Briyana: Mostly just made a power point for the middle school students.
Sarah: All that our robot did at this point was detect craters, although I hadn’t yet written a code for that to work. So Morgan gave us the idea to make (in a future version) the robot able to hold smaller robots inside of it that it could deploy at specific times. That way the middle school students could participate and create small LEGO robots to put inside of the big one.
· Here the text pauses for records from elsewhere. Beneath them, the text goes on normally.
Relaxed crystal structures

Bi2CuO4 (I422), relaxed in r2SCAN+rVV10:
{"group": "I422", "cell": {"a": 8.707, "c": 5.591}, "sites": [["Cu", "2a", 0, 0, 0], ["Cu", "2b", 0, 0, 0.5], ["Bi", "8j", 0.1501, 0.6501, 0.25], ["O", "8g", 0.1648, 0.1648, 0], ["O", "8i", 0.2121, 0, 0.5]]}

BaCuSi2O6 (I4/mmm), relaxed in r2SCAN+rVV10:
{"group": "I4/mmm", "cell": {"a": 7.101, "c": 10.847}, "sites": [["Ba", "4d", 0, 0.5, 0.25], ["Cu", "4e", 0, 0, 0.1257], ["Si", "8h", 0.2732, 0.2732, 0], ["O", "8j", 0.2343, 0.5, 0], ["O", "16m", 0.1914, 0.1914, 0.1271]]}

BaCuSi2O6 (P4/mmm), relaxed in r2SCAN+rVV10:
{"group": "P4/mmm", "cell": {"a": 7.074, "c": 5.606}, "sites": [["Ba", "2e", 0, 0.5, 0.5], ["Cu", "2g", 0, 0, 0.2489], ["Si", "4j", 0.2731, 0.2731, 0], ["O", "4n", 0.2339, 0.5, 0], ["O", "8r", 0.1927, 0.1927, 0.2477]]}

Cs4CuO3 (Immm), relaxed in r2SCAN+rVV10:
{"group": "Immm", "cell": {"a": 12.548, "b": 11.673, "c": 5.832}, "sites": [["Cu", "2a", 0, 0, 0], ["Cu", "2c", 0.5, 0.5, 0], ["Cs", "8n", 0.3273, 0.3115, 0], ["Cs", "4g", 0, 0.3369, 0], ["Cs", "4e", 0.243, 0, 0], ["O", "4f", 0.1917, 0.5, 0], ["O", "8l", 0, 0.1117, 0.2487]]}

RaCuSi2O6 (P4/mmm), relaxed in r2SCAN+rVV10:
{"group": "P4/mmm", "cell": {"a": 7.111, "c": 5.69}, "sites": [["Ra", "2e", 0, 0.5, 0.5], ["Cu", "2g", 0, 0, 0.2433], ["Si", "4j", 0.2736, 0.2736, 0], ["O", "4n", 0.2357, 0.5, 0], ["O", "8r", 0.1922, 0.1922, 0.2428]]}

CuSi2O5 (Imm2), relaxed in r2SCAN+rVV10:
{"group": "Imm2", "cell": {"a": 10.529, "b": 5.486, "c": 7.801}, "sites": [["Cu", "4d", 0, 0.2533, 0], ["Si", "4c", 0.2755, 0, -0.014], ["Si", "4c", 0.2583, 0, 0.3717], ["O", "4c", 0.1214, 0, -0.0222], ["O", "4c", 0.3726, 0, 0.5126], ["O", "4c", 0.3233, 0, 0.1833], ["O", "8e", 0.3255, 0.2513, 0.8957]]}

CuGeSiO5 (Imm2), relaxed in r2SCAN+rVV10:
{"group": "Imm2", "cell": {"a": 10.282, "b": 5.603, "c": 7.88}, "sites": [["Cu", "4d", 0, 0.2513, 0], ["Si", "4c", 0.2839, 0, -0.0305], ["Ge", "4c", 0.256, 0, 0.3543], ["O", "4c", 0.1253, 0, -0.0251], ["O", "4c", 0.3734, 0, 0.5148], ["O", "4c", 0.3403, 0, 0.1623], ["O", "8e", 0.3366, 0.2392, 0.8723]]}

SrCuSi2O6 (P-1), relaxed in r2SCAN+rVV10:
{"group": "P-1", "cell": {"a": 5.578, "b": 6.861, "c": 7.099, "alpha": 91.46, "beta": 100.81, "gamma": 92.76}, "sites": [["Sr", "1a", 0, 0, 0], ["Sr", "1g", 0, 0.5, 0.5], ["Cu", "2i", 0.242, 0.0043, 0.4612], ["Si", "2i", 0.4482, 0.2395, 0.7976], ["Si", "2i", 0.4663, 0.2965, 0.2479], ["O", "2i", 0.1839, 0.1558, 0.6822], ["O", "2i", 0.2046, 0.2454, 0.3067], ["O", "2i", 0.2993, 0.7811, 0.6155], ["O", "2i", 0.3132, 0.8636, 0.2392], ["O", "2i", 0.4342, 0.2186, 0.0243], ["O", "2i", 0.4677, 0.4691, 0.7474]]}

Cs2CuO2 (Ibam), relaxed in r2SCAN+rVV10:
{"group": "Ibam", "cell": {"a": 9.782, "b": 7.813, "c": 5.887}, "sites": [["Cu", "4c", 0, 0, 0], ["O", "8f", 0.1333, 0, 0.25], ["Cs", "8j", 0.3425, 0.1553, 0]]}

K2CuO2 (Cmmm), relaxed in r2SCAN+rVV10:
{"group": "Cmmm", "cell": {"a": 4.747, "b": 10.95, "c": 2.928}, "sites": [["K", "4i", 0, 0.329, 0], ["Cu", "2a", 0, 0, 0], ["O", "4j", 0, 0.1203, 0.5]]}

K2CuO2 (Immm), relaxed in r2SCAN+rVV10:
{"group": "Immm", "cell": {"a": 8.335, "b": 6.002, "c": 2.99}, "sites": [["Cu", "2a", 0, 0, 0], ["K", "4f", 0.1752, 0.5, 0], ["O", "4h", 0, 0.2142, 0.5]]}

Pb2CuO3 (Ibam), relaxed in r2SCAN+rVV10:
{"group": "Ibam", "cell": {"a": 8.398, "b": 9.16, "c": 5.543}, "sites": [["Cu", "4c", 0, 0, 0], ["O", "8f", 0.1595, 0, 0.25], ["O", "4b", 0.5, 0, 0.25], ["Pb", "8j", 0.3359, 0.1337, 0]]}

CuSi2O5 (Imm2), relaxed in r2SCAN+D4:
{"group": "Imm2", "cell": {"a": 10.634, "b": 5.487, "c": 7.859}, "sites": [["Cu", "4d", 0, 0.2531, 0], ["Si", "4c", 0.2731, 0, -0.0107], ["Si", "4c", 0.2594, 0, 0.3736], ["O", "4c", 0.1206, 0, -0.0191], ["O", "4c", 0.3742, 0, 0.5107], ["O", "4c", 0.3207, 0, 0.1849], ["O", "8e", 0.3228, 0.251, 0.8996]]}

CuSi2O5 (Ama2), relaxed in r2SCAN+D4:
{"group": "Ama2", "cell": {"a": 5.487, "b": 10.73, "c": 7.868}, "sites": [["Cu", "4a", 0, 0, 0], ["Si", "4b", 0.25, 0.2282, 0.4854], ["Si", "4b", 0.25, 0.2367, 0.8669], ["O", "4b", 0.25, 0.1238, 0.0043], ["O", "4b", 0.25, 0.1757, 0.6783], ["O", "4b", 0.25, 0.3794, 0.487], ["O", "8c", 0.0007, 0.3182, 0.8926]]}

CuSi2O5 (Cmc21), relaxed in r2SCAN+D4:
{"group": "Cmc2_1", "cell": {"a": 7.54, "b": 10.4, "c": 5.344}, "sites": [["Cu", "4a", 0, -0.0006, 0.22], ["Si", "8b", 0.293, 0.1683, -0.023], ["O", "8b", 0.1724, 0.0397, 0.9702], ["O", "4a", 0, 0.6312, -0.0062], ["O", "8b", 0.2399, 0.2507, 0.2228]]}

CuSi2O5 (Cmc21), relaxed in r2SCAN+rVV10:
{"group": "Cmc2_1", "cell": {"a": 7.518, "b": 10.314, "c": 5.333}, "sites": [["Cu", "4a", 0, -0.0013, 0.22], ["Si", "8b", 0.2932, 0.1682, -0.0146], ["O", "8b", 0.1735, 0.0382, 0.9704], ["O", "4a", 0, 0.6318, 0.0216], ["O", "8b", 0.2285, 0.2512, 0.2269]]}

Today we spent the majority of the day working on Labview programming, since we figured out how to get the DC motors and Servos running. We realized that the NXT to RCX cables (attached to long RCX cables and then back again to NXT) that we’d been using were preventing the DC motors/servos from working. Upon using pure NXT cables, they started working again. We wrote a variety of code; code to test DC motors, code to test servo motors, code to test NXT motors. A sample code, btns_DC, is shown below. The code turns on the DC motors corresponding to the buttons pressed on the NXT brick: left button = left turn, right button = right turn, orange button = go forward. We attempted to create a switch to reverse motion by using the left and right arrow simultaneously, but the buttons became glitchy. Testing this code was frustrating because sometimes the NXT became buggy and the buttons stopped working; in order to fix this one would need to restart the NXT (but distinguishing between when the code was broken and when the NXT was broken was annoying).
Dean: Worked on TANK
Lawrence: This day wasn’t a very exciting day it was more on the boring side but that’s because all I did was mainly more programming so that I could learn more about it. The buttons code Nick had mainly made but I just finished it for him so that I could eventually make the code myself. It was just for learning per purposes.
Jess: I spent this day working on my walking robot some more. It had been pretty lame and broken when I left it for the weekend, so I fixed it up. I mostly just experimented with the Legos and Tetrix and Labview.
Sarah: Today I focused on basic programming of TETRIX motors.